Created in the artist's twenty-first year, Untitled is a painting of raw wall power that immediately demands our complete attention via its arresting iconography and stunning colour. The force of the composition is magnetic, conflating a wild cacophony of mark-making with an elegantly economical dispersion of brilliant hue. Frontally confronting the viewer and dominating the canvas is a powerfully delineated head, an immensley powerful example of a motif that underpins Basquiat's entire career. While the painting is scattered with the iconic marks and signs of Basquiat's incomparable aesthetic vocabulary, this visage stands as skull-like talismanic signifier. This painting immediately predates a year of breakthrough successes for the artist: he had his first solo exhibitions with Larry Gagosian in Los Angeles, Bruno Bischofberger in Zurich, and other galleries in New York and Rotterdam. The downtown Manhattan art dealer Annina Nosei had invited the artist to participate in a group show of socio-political art in September 1981, after which she became Basquiat's primary dealer. With no studio to work in, Basquiat moved into the basement of her gallery where he was at last able to paint freely and to produce a prodigious group of masterworks.

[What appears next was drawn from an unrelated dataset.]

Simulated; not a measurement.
{"formula": "ZrIr4Si2", "space_group": "Pnma", "property": "plasma frequency and Fermi velocity", "method": {"name": "r²SCAN", "program": "The DFT code and BoltzTraP2 26.3.1", "known_error": "In our tests on 28 metals, its plasma frequencies missed the measured ones by 13% in the median and were mostly too high, most of all in the magnets Fe and FeSn, at 1.7 and 2.6 times the measured."}, "notes": ["BoltzTraP2 interpolated the bands from 648 irreducible k-points. The sums over the Fermi surface are at 300 K, without spin–orbit coupling. The plasma frequency is Drude's, unscreened. All electrons are taken to have one mean free path λ, which isn't calculated. Correlations that make electrons heavier are left out."], "values": {"plasma_frequency_eV": 2.21, "rms_fermi_velocity_1e5_m_per_s": 2.35, "resistivity_times_mean_free_path_1e-16_ohm_m2": 27.5, "lowest_plasma_frequency_eV": 1.58, "highest_plasma_frequency_eV": 2.46, "resistivity_times_mean_free_path_along_best_axis_1e-16_ohm_m2": 20.7, "resistivity_times_mean_free_path_along_worst_axis_1e-16_ohm_m2": 46.9}, "structure": {"cell": {"a": 11.515, "b": 4.01, "c": 8.816}, "sites": [["Zr", "4c", 0.1751, 0.25, 0.1432], ["Ir", "4c", 0.1644, 0.25, 0.4914], ["Ir", "4c", 0.2266, 0.25, 0.8035], ["Ir", "4c", 0.443, 0.25, 0.1688], ["Ir", "4c", 0.5001, 0.25, 0.6127], ["Si", "4c", 0.3632, 0.25, 0.4157], ["Si", "4c", 0.4316, 0.25, 0.8771]], "relaxed_in": "r²SCAN", "starting_structure": "a guess, made by putting other elements into another crystal's structure, and relaxing or resizing it with learned potentials"}, "ground_state": {"method": "r²SCAN", "program": "dft", "energy_above_hull_meV_per_atom": 22, "magnetic_order": "none"}, "notes_on_the_results": {"notes": ["The plasma frequency is 2.46 eV along b, 2.46 along a and 1.58 along c, with a root mean square of 2.21. On their own k-mesh, these sums have 0.49 states per eV and atom at the Fermi level.", "The resistivity times λ is 20.7 × 10⁻¹⁶ Ω m² along b, 25.4 along a and 46.9 along c, with a harmonic mean of 27.5."]}, "run_times": {"this_property": ["r²SCAN single point with band energies, 8 runs (28 atoms, 120 k-points): from 41 s (bands at 105 k-points) to 3.0 min (bands at 320 k-points) on 16 vCPUs (Intel Xeon), summing to 13 min.", "BoltzTraP2, band interpolation and Boltzmann transport, 4 runs (28 atoms, 8 bands): from 4 s (46 irreducible k-points) to 6 s (648 irreducible k-points) on 4 vCPUs (AMD EPYC), summing to 18 s.", "Together these used 3.5 vCPU-hours."]}}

The highly stylised face, with glaring eyes and clenched teeth simultaneously evokes both the primitive scribbles of a child and the elaborate iconographies of ancient cultures. These were seminal influences on the young Basquiat who, like his hero Picasso before him, interrogated long-forgotten artistic traditions to interpret contemporary visual culture from a completely new perspective. Born to Haitian and Puerto Rican parents and growing up in the cultural crucible of Brooklyn, Basquiat was fascinated by his heritage and its artistic legacy and this head shows the especially strong effect of reliquary masks that he had seen in the Brooklyn Museum. Inspired by the Cubism of Picasso and Braque, the physiognomy also looks back to their own sources in primitive African art, in itself a validation of Basquiat's own cultural heritage. For Picasso, primitivism was an antidote to the conservatism of the academies; similarly Basquiat finds in his own recourse to primitivism a corrective to the chaste intellectual coolness of late modernism and a powerful mode of expressing overtly contemporary angst.

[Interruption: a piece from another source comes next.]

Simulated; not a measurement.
{"formula": "Na2Ag2CaCl6", "space_group": "C2/m", "property": "spin–orbit splittings at the band edges", "method": {"name": "r²SCAN with spin–orbit coupling", "program": "dft", "known_error": "In our tests on 11 semiconductors with no atom heavier than tellurium, r²SCAN's split-off energies were typically 5% under the measured ones (in Carrier and Wei, arXiv:cond-mat/0403409), while its gaps are usually too narrow, and its spin splittings have had only one test against measurement (Sakano et al., arXiv:1205.3005)."}, "notes": ["The bands, and so the gap, were made self-consistent with spin–orbit coupling, with no atom moved.", "The crystal has an inversion, which with time reversal keeps every level twofold, so no band's spins are split.", "Coordinates of k are in the reciprocal axes of the conventional cell.", "The remaining notes are on the crystal's structure and ground state.", "r²SCAN+rVV10 puts Cu's and Ag's filled d levels too high, so such a compound's gap is typically 1 to 2 eV too narrow, and can close."], "caution": "The crystal's structure or ground state is in some doubt; see the notes after the results.", "structure": {"cell": {"a": 6.922, "b": 11.901, "c": 6.59, "beta": 110.21}, "sites": [["Na", "4g", 0, 0.3365, 0], ["Ag", "4h", 0, 0.1699, 0.5], ["Ca", "2a", 0, 0, 0], ["Cl", "4i", 0.242, 0, 0.7533], ["Cl", "8j", 0.2402, 0.1676, 0.246]], "relaxed_in": "r²SCAN+rVV10", "starting_structure": "a calculated one from the Alexandria database"}, "values": {"r²SCAN_gap_without_the_coupling_eV": 3.64, "r²SCAN_gap_with_the_coupling_eV": 3.62, "valence_top_at": "near k = (0.56, 0, −0.62)", "conduction_bottom_at": "Γ", "valence_spin_splitting_meV": 0, "valence_spin_splitting_coefficient_α_eV_Å": 0, "conduction_spin_splitting_meV": 0, "conduction_spin_splitting_coefficient_α_eV_Å": 0}, "ground_state": {"method": "r²SCAN+rVV10", "program": "dft", "energy_above_hull_meV_per_atom": 29, "magnetic_order": "none"}, "notes_on_the_results": {"notes": ["Without the coupling, neither edge is a threefold level that lies clear of the other bands, so no split-off energy is given.", "The remaining notes are on the crystal's structure and ground state.", "The crystal's relaxation moved far from the starting structure."]}, "run_times": {"this_property": ["r²SCAN single point, 2 runs (11 atoms): 16 s (36 k-points) and 48 s (180 k-points) on 4 vCPUs (Intel Xeon).", "r²SCAN single point with band energies (11 atoms, 36 k-points, bands at 98 k-points): 6 s on 16 vCPUs (AMD EPYC).", "r²SCAN single point with band energies, 2 runs (11 atoms, 36 k-points): 20 s (bands at 42 k-points) and 28 s (bands at 37 k-points) on 4 vCPUs (Intel Xeon).", "r²SCAN+SOC single point with band energies (11 atoms, 36 k-points, with a search for the band edges over many further k-points): 10 s on 16 vCPUs (AMD EPYC).", "Together these used 12 vCPU-minutes."]}}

Sitting atop the head is the suggestion of a crown of thorns; another Basquiat trademark that evokes the Christian tradition, which itself inverted the triumphal attributes of the laurel wreath of Antiquity. Here it stands as metaphor for the suppressed struggle of black culture in white society, while the inscribed black lines on the white canvas recall the road-marked street graffiti of Basquiat's urban childhood. The three-pointed crown at the centre of the top left quadrant and the house-like motif in the bottom right corner are both idiomatic exclamations that punctuate Basquiat's entire oeuvre and act like a signature. This painting represents pure, raw, nervous energy with the background an extension of the psyche of the figure and by implication the artist. The full raft of scribed lines, scrawled text, diagrammatic shapes, and gestural brushstrokes forge a chaotic, unstable topography that viscerally palpitates on the surface and furthers the artist's groundbreaking questioning of established semiotic sign systems.

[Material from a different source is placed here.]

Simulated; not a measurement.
{"formula": "Ti2CoGa3", "space_group": "P6_3/mmc", "property": "plasma frequency and Fermi velocity", "method": {"name": "r²SCAN", "program": "The DFT code and BoltzTraP2 26.3.1", "known_error": "In our tests on 28 metals, its plasma frequencies missed the measured ones by 13% in the median and were mostly too high, most of all in the magnets Fe and FeSn, at 1.7 and 2.6 times the measured."}, "notes": ["BoltzTraP2 interpolated the bands from 259 irreducible k-points. The sums over the Fermi surface are at 300 K, without spin–orbit coupling. The plasma frequency is Drude's, unscreened. All electrons are taken to have one mean free path λ, which isn't calculated. Correlations that make electrons heavier are left out.", "These are the figures of the magnetic order that is given, and can change much with that order.", "The remaining notes are on the crystal's structure and ground state.", "r²SCAN puts the magnetic metals Cr, Fe and Co too low in energy beside many of their compounds, so one that has been made can seem unstable, most of all where that element is among its competing phases.", "r²SCAN can give a metal moments that are too large, or that the real one lacks, and can choose the wrong order."], "values": {"plasma_frequency_eV": 2.54, "rms_fermi_velocity_1e5_m_per_s": 3.04, "resistivity_times_mean_free_path_1e-16_ohm_m2": 24.1, "lowest_plasma_frequency_eV": 2.47, "highest_plasma_frequency_eV": 2.66, "resistivity_times_mean_free_path_along_best_axis_1e-16_ohm_m2": 22.8, "resistivity_times_mean_free_path_along_worst_axis_1e-16_ohm_m2": 24.8, "spin_polarisation_of_current_percent": 29}, "structure": {"cell": {"a": 5.041, "c": 7.834}, "sites": [["Ti", "4f", "1/3", "2/3", 0.0626], ["Co", "2a", 0, 0, 0], ["Ga", "6h", 0.8314, 0.6628, 0.25]], "relaxed_in": "r²SCAN", "starting_structure": "a calculated one from the Alexandria database"}, "ground_state": {"method": "r²SCAN", "program": "dft", "energy_above_hull_meV_per_atom": 52, "magnetic_order": "ferromagnetic"}, "notes_on_the_results": {"notes": ["The plasma frequency is 2.47 eV in the ab plane and 2.66 along c, with a root mean square of 2.54.", "The resistivity times λ is 24.8 × 10⁻¹⁶ Ω m² in the ab plane and 22.8 along c, with a harmonic mean of 24.1.", "The mean plasma frequency is 2.04 eV for the majority spin and 1.51 eV for the minority spin, which add in squares. In these sums the two spins have 0.21 and 0.17 states per eV and atom, with root-mean-square velocities of 3.29 and 2.70 × 10⁵ m/s. With one relaxation time, the current's spin polarisation is 29%, in favour of the majority spin."]}, "run_times": {"this_property": ["r²SCAN single point with band energies, 5 runs (12 atoms, 700 k-points, spin-polarised): from 14 s (bands at 48 k-points) to 35 s (bands at 320 k-points) on 16 vCPUs (AMD EPYC), summing to 1.9 min.", "BoltzTraP2, band interpolation and Boltzmann transport, 3 runs (12 atoms, 13 bands): from 4 s (48 irreducible k-points) to 5 s (259 irreducible k-points) on 4 vCPUs (Intel Xeon), summing to 13 s.", "Together these used 32 vCPU-minutes."]}}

However, ultimately Basquiat's painting is not some secret cipher: Untitled superbly ambushes canonical and traditional expectation with electric innovation. Paramount is the insatiable originality and vigour resident in each brushstroke. This is painting unrestrained by convention and testifies to a young and brilliant spirit at the moment that he launched his groundbreaking art practice onto the New York art world.